President Donald Trump is certain that he can reopen the country and relax state-level social distancing orders whenever he sees fit.
“For the purpose of creating conflict and confusion, some in the Fake News Media are saying that it is the Governors [sic] decision to open up the states, not that of the President of the United States & the Federal Government. Let it be fully understood that this is incorrect,” he tweeted. “It is the decision of the President, and for many good reasons.”
The 10th Amendment to the U.S. Constitution and Supreme Court precedent say otherwise. For starters, quarantines and other public health directives fall under “police power,” which is expressly designated to the states. The Supreme Court confirmed in 1824 that quarantine laws are not under federal government purview.

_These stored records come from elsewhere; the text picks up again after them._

In 1.357 12.15 16.774
N 3.47 12.67 16.774
In 3.384 14.89 16.775
N 1.277 15.477 16.775
Al 4.359 1.024 18.398
N 0.221 1.901 18.397
Al 0.381 3.824 18.398
N 4.5 4.649 18.399
Al 4.359 6.571 18.398
N 0.221 7.448 18.397
Al 0.381 9.372 18.398
N 4.5 10.196 18.399
Al 4.359 12.119 18.398
N 0.221 12.996 18.397
Al 0.381 14.92 18.398
N 4.5 15.744 18.399
In 1.357 1.054 20.021
N 3.47 1.574 20.021
In 3.384 3.795 20.022
N 1.277 4.382 20.022
In 1.357 6.602 20.021
N 3.47 7.122 20.021
In 3.384 9.343 20.022
N 1.277 9.929 20.022
In 1.357 12.15 20.021
N 3.47 12.67 20.021
In 3.384 14.89 20.022
N 1.277 15.477 20.022
Al 4.373 1.033 21.61
Al 0.374 3.817 21.608
Al 4.373 6.58 21.61
Al 0.374 9.365 21.608
Al 4.373 12.128 21.61
Al 0.374 14.912 21.608
N 0.247 1.887 21.657
N 4.495 4.653 21.653
N 0.247 7.434 21.657
N 4.495 10.201 21.653
N 0.247 12.982 21.657
N 4.495 15.748 21.653
N 3.458 1.628 23.23
N 1.286 4.404 23.231
N 3.458 7.176 23.23
N 1.286 9.951 23.231
N 3.458 12.723 23.23
N 1.286 15.499 23.231
In 1.388 1.074 23.354
In 3.357 3.846 23.354
In 1.388 6.621 23.354
In 3.357 9.393 23.354
In 1.388 12.169 23.354
In 3.357 14.941 23.354
Al 4.583 0.981 24.58
Al 0.161 3.754 24.579
Al 4.583 6.528 24.58
Al 0.161 9.302 24.579
Al 4.583 12.076 24.58
Al 0.161 14.849 24.579
N 0.203 1.989 24.868
N 4.54 4.762 24.87
N 0.203 7.536 24.868
N 4.54 10.31 24.87
N 0.203 13.084 24.868
N 4.54 15.857 24.87

The interface (36 Al, 44 As, 22 Ga, 58 In and 72 N atoms), relaxed in r2SCAN+rVV10:
232
Lattice="5.8388 0 0 0 16.6428 0 0 0 53.76" pbc="T T F"
As 4.31 1.678 6.549
As 4.31 9.999 6.549
As 4.081 6.077 6.71
As 4.081 14.399 6.71
In 5.426 3.92 7.288
In 5.426 12.241 7.288
Ga 5.42 8.002 7.354
Ga 5.42 16.324 7.354
In 2.943 1.801 8.823
In 2.943 10.122 8.823
Ga 2.927 5.968 8.9
As 1.466 7.96 8.89
Ga 2.927 14.289 8.9
As 1.466 16.282 8.89
As 1.476 3.971 9.059
As 1.476 12.292 9.059
As 4.37 5.916 10.941
As 4.37 14.237 10.941
As 4.333 1.921 11.083
Ga 5.822 3.903 11.054
In 5.821 8.094 11.059
As 4.333 10.242 11.083
Ga 5.822 12.225 11.054
In 5.821 16.416 11.059
As 1.46 3.852 13.03
As 1.46 12.174 13.03
Ga 2.919 1.857 13.113
In 2.919 6.018 13.113
Ga 2.919 10.178 13.113
In 2.919 14.339 13.113
As 1.46 8.183 13.197
As 1.46 16.505 13.197
As 4.379 1.804 15.11
As 4.379 10.125 15.11
In 0 3.969 15.193
Ga 0 8.13 15.193
In 0 12.291 15.193
Ga 0 16.451 15.193
As 4.379 6.135 15.277
As 4.379 14.456 15.277
As 1.46 8.077 17.19
As 1.46 16.398 17.19
In 2.919 1.921 17.274
Ga 2.919 6.082 17.274
In 2.919 10.242 17.274
Ga 2.919 14.403 17.274
As 1.46 4.086 17.357
As 1.46 12.408 17.357
As 4.379 6.028 19.27
As 4.379 14.35 19.27
As 4.379 2.038 19.438
Ga 0 4.033 19.354
In 0 8.194 19.354
As 4.379 10.359 19.438
Ga 0 12.354 19.354
In 0 16.515 19.354
Ga 2.919 1.985 21.434
As 1.46 3.98 21.35
In 2.919 6.145 21.434
Ga 2.919 10.306 21.434
As 1.46 12.301 21.35
In 2.919 14.467 21.434
As 1.46 8.311 21.518
As 1.46 16.632 21.518
As 4.341 1.891 23.416
In 5.801 4.05 23.474
Ga 5.83 8.274 23.505
As 4.388 10.261 23.466
Ga 5.801 16.535 23.48
As 4.391 6.246 23.557
In 0.089 12.382 23.577
As 4.412 14.53 23.626
Ga 2.773 6.098 25.408
In 2.747 2.025 25.48
As 1.523 8.224 25.456
As 1.399 16.436 25.484
As 1.257 4.163 25.682
As 1.734 12.568 25.672
Ga 3.078 14.652 25.703
In 3.166 10.294 25.794
As 3.981 5.989 27.481
In 0.084 7.588 27.491
In 0.047 0.34 27.637
As 3.964 1.994 27.726
Ga 5.467 4.047 27.741
Ga 0.484 12.112 27.66
As 4.756 10.368 27.945
As 4.305 14.64 27.946
N 1.379 12.505 29.331
N 2.907 15.257 29.28
N 1.135 1.234 29.394
N 1.079 6.994 29.418
Al 2.873 0.57 29.511
Al 0.988 3.194 29.606
Al 2.693 5.952 29.592
Al 2.971 11.439 29.606
Al 1.286 14.329 29.639
N 2.51 4.154 29.672
N 2.494 9.72 29.697
Al 1.047 8.757 29.909
In 3.783 3.233 31.03
In 5.811 5.9 30.985
In 0.114 11.521 30.991
In 0.027 0.499 31.067
N 3.756 0.969 31.129
N 3.721 6.544 31.108
In 3.79 8.724 31.061
N 3.851 12.138 31.13
In 3.981 14.323 31.061
N 0.245 14.892 31.084
N 0.033 3.69 31.204
N 5.832 9.351 31.278
Al 2.88 0.417 32.73
N 1.174 1.257 32.717
Al 2.845 5.942 32.727
N 1.127 6.804 32.659
Al 2.89 11.496 32.73
N 1.185 12.371 32.674
Al 1.066 14.289 32.745
N 2.78 15.122 32.673
Al 1.01 3.198 32.76
N 2.71 4.03 32.764
Al 1.004 8.73 32.793
N 2.707 9.588 32.754
In 0.043 0.427 34.346
N 3.768 0.947 34.346
In 3.855 3.168 34.348
N 0.123 3.754 34.347
In 0.043 5.975 34.346
N 3.768 6.495 34.346
In 3.855 8.715 34.348
N 0.123 9.302 34.347
In 0.043 11.522 34.346
N 3.768 12.042 34.346
In 3.855 14.263 34.348
N 0.123 14.849 34.347
Al 2.88 0.396 35.97
N 1.178 1.273 35.97
Al 1.019 3.197 35.971
N 2.738 4.021 35.971
Al 2.88 5.944 35.97
N 1.178 6.821 35.97
Al 1.019 8.745 35.971
N 2.738 9.569 35.971
Al 2.88 11.491 35.97
N 1.178 12.368 35.97
Al 1.019 14.292 35.971
N 2.738 15.116 35.971
In 0.043 0.427 37.593
N 3.768 0.947 37.593
In 3.855 3.168 37.595
N 0.123 3.754 37.594
In 0.043 5.975 37.593
N 3.768 6.495 37.593
In 3.855 8.715 37.595
N 0.123 9.302 37.594
In 0.043 11.522 37.593
N 3.768 12.042 37.593
In 3.855 14.263 37.595
N 0.123 14.849 37.594
Al 2.88 0.396 39.217
N 1.178 1.273 39.217
Al 1.019 3.197 39.218
N 2.738 4.021 39.218
Al 2.88 5.944 39.217
N 1.178 6.821 39.217
Al 1.019 8.745 39.218
N 2.738 9.569 39.218
Al 2.88 11.491 39.217
N 1.178 12.368 39.217
Al 1.019 14.292 39.218
N 2.738 15.116 39.218
In 0.043 0.427 40.84
N 3.768 0.947 40.84
In 3.855 3.168 40.842
N 0.123 3.754 40.841
In 0.043 5.975 40.84
N 3.768 6.495 40.84
In 3.855 8.715 40.842
N 0.123 9.302 40.841
In 0.043 11.522 40.84
N 3.768 12.042 40.84
In 3.855 14.263 40.842
N 0.123 14.849 40.841
Al 2.88 0.396 42.464
N 1.178 1.273 42.464
Al 1.019 3.197 42.465
N 2.738 4.021 42.465
Al 2.88 5.944 42.464
N 1.178 6.821 42.464
Al 1.019 8.745 42.465
N 2.738 9.569 42.465
Al 2.88 11.491 42.464
N 1.178 12.368 42.464
Al 1.019 14.292 42.465
N 2.738 15.116 42.465
In 0.049 0.423 44.073
N 3.769 0.963 44.072
In 3.857 3.186 44.082
N 0.135 3.745 44.077
In 0.049 5.971 44.073
N 3.769 6.51 44.072
In 3.857 8.734 44.082
N 0.135 9.293 44.077
In 0.049 11.518 44.073
N 3.769 12.058 44.072
In 3.857 14.281 44.082
N 0.135 14.84 44.077
Al 2.884 0.434 45.728
N 1.18 1.285 45.749
Al 1.019 3.209 45.731
Al 2.884 5.981 45.728
N 1.18 6.832 45.749
Al 1.019 8.757 45.731
Al 2.884 11.529 45.728
N 1.18 12.38 45.749
Al 1.019 14.304 45.731
N 2.725 4.058 45.752
N 2.725 9.606 45.752
N 2.725 15.154 45.752
In 5.766 0.324 47.191
N 3.815 1.043 47.233
In 3.977 3.098 47.197
N 0.092 3.817 47.24
In 5.766 5.871 47.191
N 3.815 6.591 47.233
In 3.977 8.646 47.197
N 0.092 9.364 47.24
In 5.766 11.419 47.191
N 3.815 12.138 47.233
In 3.977 14.194 47.197
N 0.092 14.912 47.24

The strained slab of Pmc21 AlInN2(100) [wurtzite (11-20)] alone (36 Al, 36 In and 72 N atoms), relaxed in r2SCAN+rVV10:
144
Lattice="5.8388 0 0 0 16.6428 0 0 0 32" pbc="T T F"
N 1.173 1.327 7.118
N 2.68 4.101 7.119
N 1.173 6.875 7.118
N 2.681 9.648 7.119
N 1.173 12.422 7.118
N 2.681 15.196 7.119
Al 2.635 0.321 7.406
Al 1.219 3.094 7.407
Al 2.635 5.868 7.406
Al 1.219 8.642 7.407
Al 2.635 11.416 7.406
Al 1.219 14.19 7.407
In 5.832 0.418 8.644
In 3.861 3.191 8.645
In 5.832 5.966 8.644
In 3.861 8.739 8.645
In 5.832 11.514 8.644
In 3.861 14.287 8.645
N 3.755 0.976 8.763
N 0.098 3.752 8.763
N 3.755 6.523 8.764
N 0.098 9.299 8.764
N 3.755 12.071 8.764
N 0.098 14.847 8.764
N 1.137 1.244 10.34
N 2.721 4.009 10.344
N 1.137 6.791 10.34
N 2.721 9.557 10.344
N 1.136 12.339 10.34
N 2.721 15.105 10.344
Al 2.845 0.387 10.383
Al 1.008 3.171 10.387
Al 2.845 5.935 10.383
Al 1.008 8.719 10.387
Al 2.845 11.482 10.383
Al 1.008 14.266 10.387
In 0.023 0.409 11.977
N 3.748 0.929 11.977
In 3.834 3.15 11.978
N 0.102 3.737 11.978
In 0.023 5.957 11.977
N 3.748 6.477 11.977
In 3.834 8.698 11.978
N 0.102 9.284 11.978
In 0.023 11.505 11.977
N 3.748 12.025 11.977
In 3.834 14.245 11.978
N 0.102 14.832 11.978
Al 2.859 0.379 13.601
N 1.158 1.256 13.601
Al 0.999 3.179 13.601
N 2.717 4.004 13.602
Al 2.859 5.926 13.601
N 1.158 6.803 13.601
Al 0.999 8.727 13.601
N 2.717 9.551 13.602
Al 2.859 11.474 13.601
N 1.158 12.351 13.601
Al 0.999 14.274 13.601
N 2.717 15.099 13.602
In 0.023 0.409 15.224
N 3.748 0.929 15.224
In 3.834 3.15 15.225
N 0.102 3.737 15.225
In 0.023 5.957 15.224
N 3.748 6.477 15.224
In 3.834 8.698 15.225
N 0.102 9.284 15.225
In 0.023 11.505 15.224
N 3.748 12.025 15.224
In 3.834 14.245 15.225
N 0.102 14.832 15.225
Al 2.859 0.379 16.848
N 1.158 1.256 16.848
Al 0.999 3.179 16.848
N 2.717 4.004 16.849
Al 2.859 5.926 16.848
N 1.158 6.803 16.848
Al 0.999 8.727 16.848
N 2.717 9.551 16.849
Al 2.859 11.474 16.848
N 1.158 12.351 16.848
Al 0.999 14.274 16.848
N 2.717 15.099 16.849
In 0.023 0.409 18.471
N 3.748 0.929 18.471
In 3.834 3.15 18.472
N 0.102 3.737 18.472
In 0.023 5.957 18.471
N 3.748 6.477 18.471
In 3.834 8.698 18.472
N 0.102 9.284 18.472
In 0.023 11.505 18.471
N 3.748 12.025 18.471
In 3.834 14.245 18.472
N 0.102 14.832 18.472
Al 2.859 0.379 20.095
N 1.158 1.256 20.095
Al 0.999 3.179 20.095
N 2.717 4.004 20.096
Al 2.859 5.926 20.095
N 1.158 6.803 20.095
Al 0.999 8.727 20.095
N 2.717 9.551 20.096
Al 2.859 11.474 20.095
N 1.158 12.351 20.095
Al 0.999 14.274 20.095
N 2.717 15.099 20.096
In 0.028 0.405 21.703
N 3.748 0.945 21.703
In 3.837 3.169 21.713
N 0.115 3.728 21.707
In 0.028 5.953 21.703
N 3.748 6.493 21.703
In 3.837 8.716 21.713
N 0.115 9.275 21.707
In 0.028 11.501 21.703
N 3.748 12.04 21.703
In 3.837 14.264 21.713
N 0.115 14.823 21.707
Al 2.863 0.416 23.358
N 1.16 1.267 23.38
Al 0.999 3.191 23.362
N 2.705 4.041 23.383
Al 2.863 5.964 23.358
N 1.16 6.815 23.38
Al 0.999 8.739 23.362
N 2.705 9.588 23.383
Al 2.863 11.511 23.358
N 1.16 12.363 23.38
Al 0.999 14.287 23.362
N 2.705 15.136 23.383
In 5.745 0.306 24.821
In 3.957 3.081 24.828
In 5.745 5.854 24.821
In 3.957 8.628 24.828
In 5.745 11.401 24.821
In 3.957 14.176 24.828
N 3.795 1.026 24.863
N 0.071 3.799 24.871
N 3.795 6.573 24.863
N 0.071 9.347 24.871
N 3.795 12.121 24.863
N 0.071 14.894 24.871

The federal government’s powers include printing money, regulating commerce between the states and between parties outside the U.S. and those within the U.S., and waging war. It cannot force the states, which are expressly granted their own sovereignty by way of the 10th Amendment. Over at National Review, attorney John Yoo—no stranger to arguing for the federal government’s power—notes that the authority to regulate commerce does not include the ability to speak into existence:
Congress can control commerce that crosses state lines, and even prohibit wholly intrastate activity that affects the national markets. It cannot, however, force individuals and businesses to engage in business in the first place. In NFIB v. Sibelius (2012), the Roberts Court blessed this limit on federal power when it held that the Affordable Care Act could not require every American to buy health insurance. “The power to regulate commerce presupposes the existence of commercial activity to be regulated,” Chief Justice John Roberts wrote for a majority of five conservative Justices. “If the power to ‘regulate’ something included the power to create it, many of the provisions in the Constitution would be superfluous.”
Trump seems convinced that he has both the power and the responsibility to restore economic normalcy. “We’re opening up this incredible country. Because we have to do that. I would love to have it open by Easter,” Trump said in March. Public health officials and researchers responded that such a move would be disastrous for flattening the curve, prompting his administration to extend social distancing guidelines through the end of April.
Even if Trump had not extended federal social distancing guidelines, many states likely would have. New York is developing its own reopening strategy in partnership with several neighboring states, and California is leading a similar initiative with its geographic neighbors. Trump may ultimately bless these efforts, and even attempt to claim credit for them, but he is not practically or symbolically leading them.